The defendant’s final evidentiary claim asserts that the trial court erroneously permitted secondary evidence of the defendant’s payroll records, and of the terms of the underlying insurance policy, to be introduced without a proper foundation. The defendant objected at trial to the admissibility of audit documents prepared by the plaintiff’s witness from a payroll register provided by, and in the control of, the defendant. The defendant maintains that the original company records constituted the best evidence of the underlying data upon which the audit was premised, and that the plaintiff could have obtained the records by a subpoena duces tecum or a motion to produce. At the trial, however, the defendant did not advance this argument but framed his complaint of a lack of foundation as referring to an absence of verification that the proffered figures were “accurate and complete.” Thereafter, the defendant extensively cross-examined the plaintiff’s witness about the reliability of the figures. In these circumstances, we conclude that the defendant did not properly assert or preserve a claim that the contested documents should have been excluded as secondary evidence. Emhart Industries, Inc. v. Amalgamated Local Union 376, U.A.W., 190 Conn. 371, 387-88, 461 A.2d 422 (1983). The related claim that testimony about the insurance policy violated the best evidence rule fails for noncompliance with Practice Book 3060F (c)(3) and because, like the other contested rulings upon which the defendant relies, it did not deprive the defendant of a fair trial.

There is no error.

[1] “[Practice Book] Sec. 3063. ERRORS CONSIDERED “The supreme court shall not be bound to consider a claim unless it was distinctly raised at the trial or arose subsequent to the trial. The supreme court may in the interest of justice notice plain error not brought to the attention of the trial court.”

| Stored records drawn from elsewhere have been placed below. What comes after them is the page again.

First-principles data

* AgMg3Sr4 [P4/mmm]: r2SCAN meta-GGA stiffness coefficient c11 33.7 GPa, stiffness coefficient c12 16.6 GPa, stiffness coefficient c13 18.3 GPa, stiffness coefficient c33 29.4 GPa, stiffness coefficient c44 15.9 GPa, stiffness coefficient c66 17.4 GPa
* Ca4SnS5 [I4]: r2SCAN meta-GGA stiffness coefficient c11 124 GPa, stiffness coefficient c12 32.4 GPa, stiffness coefficient c13 21.1 GPa, stiffness coefficient c33 128 GPa, stiffness coefficient c44 28.7 GPa, stiffness coefficient c66 38.7 GPa
* ordered Ba0.5Ca0.5Sb2 [Pm]: r²SCAN+rVV10 stiffness coefficient c11 53.1 GPa, stiffness coefficient c12 27.9 GPa, stiffness coefficient c13 22.8 GPa, stiffness coefficient c22 76.6 GPa, stiffness coefficient c23 27.6 GPa, stiffness coefficient c33 52.0 GPa
* MnGa2TeS3 [P1]: r2SCAN meta-GGA stiffness coefficient c11 57.0 GPa, stiffness coefficient c12 29.2 GPa, stiffness coefficient c13 34.8 GPa, stiffness coefficient c22 61.1 GPa, stiffness coefficient c23 36.0 GPa, stiffness coefficient c33 61.2 GPa
* GaBi2O5 [C2/c]: r2SCAN meta-GGA stiffness coefficient c46 9.0 GPa
* Pt2PdMg3 [P4/mmm]: r2SCAN meta-GGA stiffness coefficient c11 220 GPa, stiffness coefficient c12 64.8 GPa, stiffness coefficient c13 104 GPa, stiffness coefficient c33 152 GPa, stiffness coefficient c44 79.8 GPa, stiffness coefficient c66 59.5 GPa
* Nb2CuSe4 [P3m1]: r²SCAN+rVV10 stiffness coefficient c11 152 GPa, stiffness coefficient c12 44.4 GPa, stiffness coefficient c13 21.9 GPa, stiffness coefficient c33 91.7 GPa, stiffness coefficient c44 13.6 GPa, stiffness coefficient c14 -0.7 GPa
* C9H15GdO12 [Cc]: r²SCAN+rVV10 stiffness coefficient c11 52.8 GPa, stiffness coefficient c12 28.2 GPa, stiffness coefficient c13 45.4 GPa, stiffness coefficient c22 118 GPa, stiffness coefficient c23 39.1 GPa, stiffness coefficient c33 80.6 GPa
* InZnNi4 [C2/m]: r2SCAN meta-GGA stiffness coefficient c44 101 GPa, stiffness coefficient c55 51.5 GPa, stiffness coefficient c66 91.7 GPa, stiffness coefficient c15 14.8 GPa, stiffness coefficient c25 6.4 GPa, stiffness coefficient c35 -11.9 GPa
* C4H20FO4P [I41/a]: r²SCAN+rVV10 stiffness coefficient c11 26.2 GPa, stiffness coefficient c12 15.8 GPa, stiffness coefficient c13 14.5 GPa, stiffness coefficient c33 28.3 GPa, stiffness coefficient c44 7.7 GPa, stiffness coefficient c66 9.5 GPa
* C4H6Ag2F6O7S2 [P-1]: r²SCAN+rVV10 stiffness coefficient c44 4.3 GPa, stiffness coefficient c55 8.3 GPa, stiffness coefficient c66 9.6 GPa, stiffness coefficient c14 -0.3 GPa, stiffness coefficient c15 -1.5 GPa, stiffness coefficient c16 -0.6 GPa
* SnTi5N [Immm]: r2SCAN meta-GGA stiffness coefficient c44 62.6 GPa, stiffness coefficient c55 109 GPa, stiffness coefficient c66 60.7 GPa
* V6CN3 [R3]: r2SCAN meta-GGA stiffness coefficient c15 0.3 GPa
* InNbF6 [R-3]: r2SCAN meta-GGA stiffness coefficient c11 10.7 GPa, stiffness coefficient c12 3.9 GPa, stiffness coefficient c13 8.4 GPa, stiffness coefficient c33 16.8 GPa, stiffness coefficient c44 4.8 GPa, stiffness coefficient c14 -2.4 GPa
* BiCuNiS3 [P212121]: r2SCAN meta-GGA stiffness coefficient c11 71.4 GPa, stiffness coefficient c12 42.4 GPa, stiffness coefficient c13 54.3 GPa, stiffness coefficient c22 100 GPa, stiffness coefficient c23 47.4 GPa, stiffness coefficient c33 100 GPa
* MgAu2 [I4/mmm]: r2SCAN meta-GGA stiffness coefficient c11 107 GPa, stiffness coefficient c12 102 GPa, stiffness coefficient c13 103 GPa, stiffness coefficient c33 169 GPa, stiffness coefficient c44 45.3 GPa, stiffness coefficient c66 57.1 GPa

[2] “Practice Book 3060F (c)(3) provides: “(3) When error is claimed in any other ruling in a court or jury case, the brief shall include, where appropriate: the pertinent motion or pleading, if it does not appear in the printed record; the question or offer of exhibit; the objection and the ground on which it was based; the ground on which the evidence was claimed to be admissible; the answer, if any; the ruling; and any exception. When the basis of the ruling cannot be understood without a knowledge of the evidence or proceeding which preceded or followed the ruling, a brief narrative or verbatim statement of the evidence or proceeding should be made. A verbatim excerpt from the transcript should not be used if a narrative statement will suffice. When the same ruling is repeated, the brief should contain only a single ruling unless the other rulings are further illustrative of the rule which determined the action of the trial court or establish the materiality or harmfulness of the error claimed. The statement of rulings in the brief shall include appropriate references to the page or pages of the transcript.”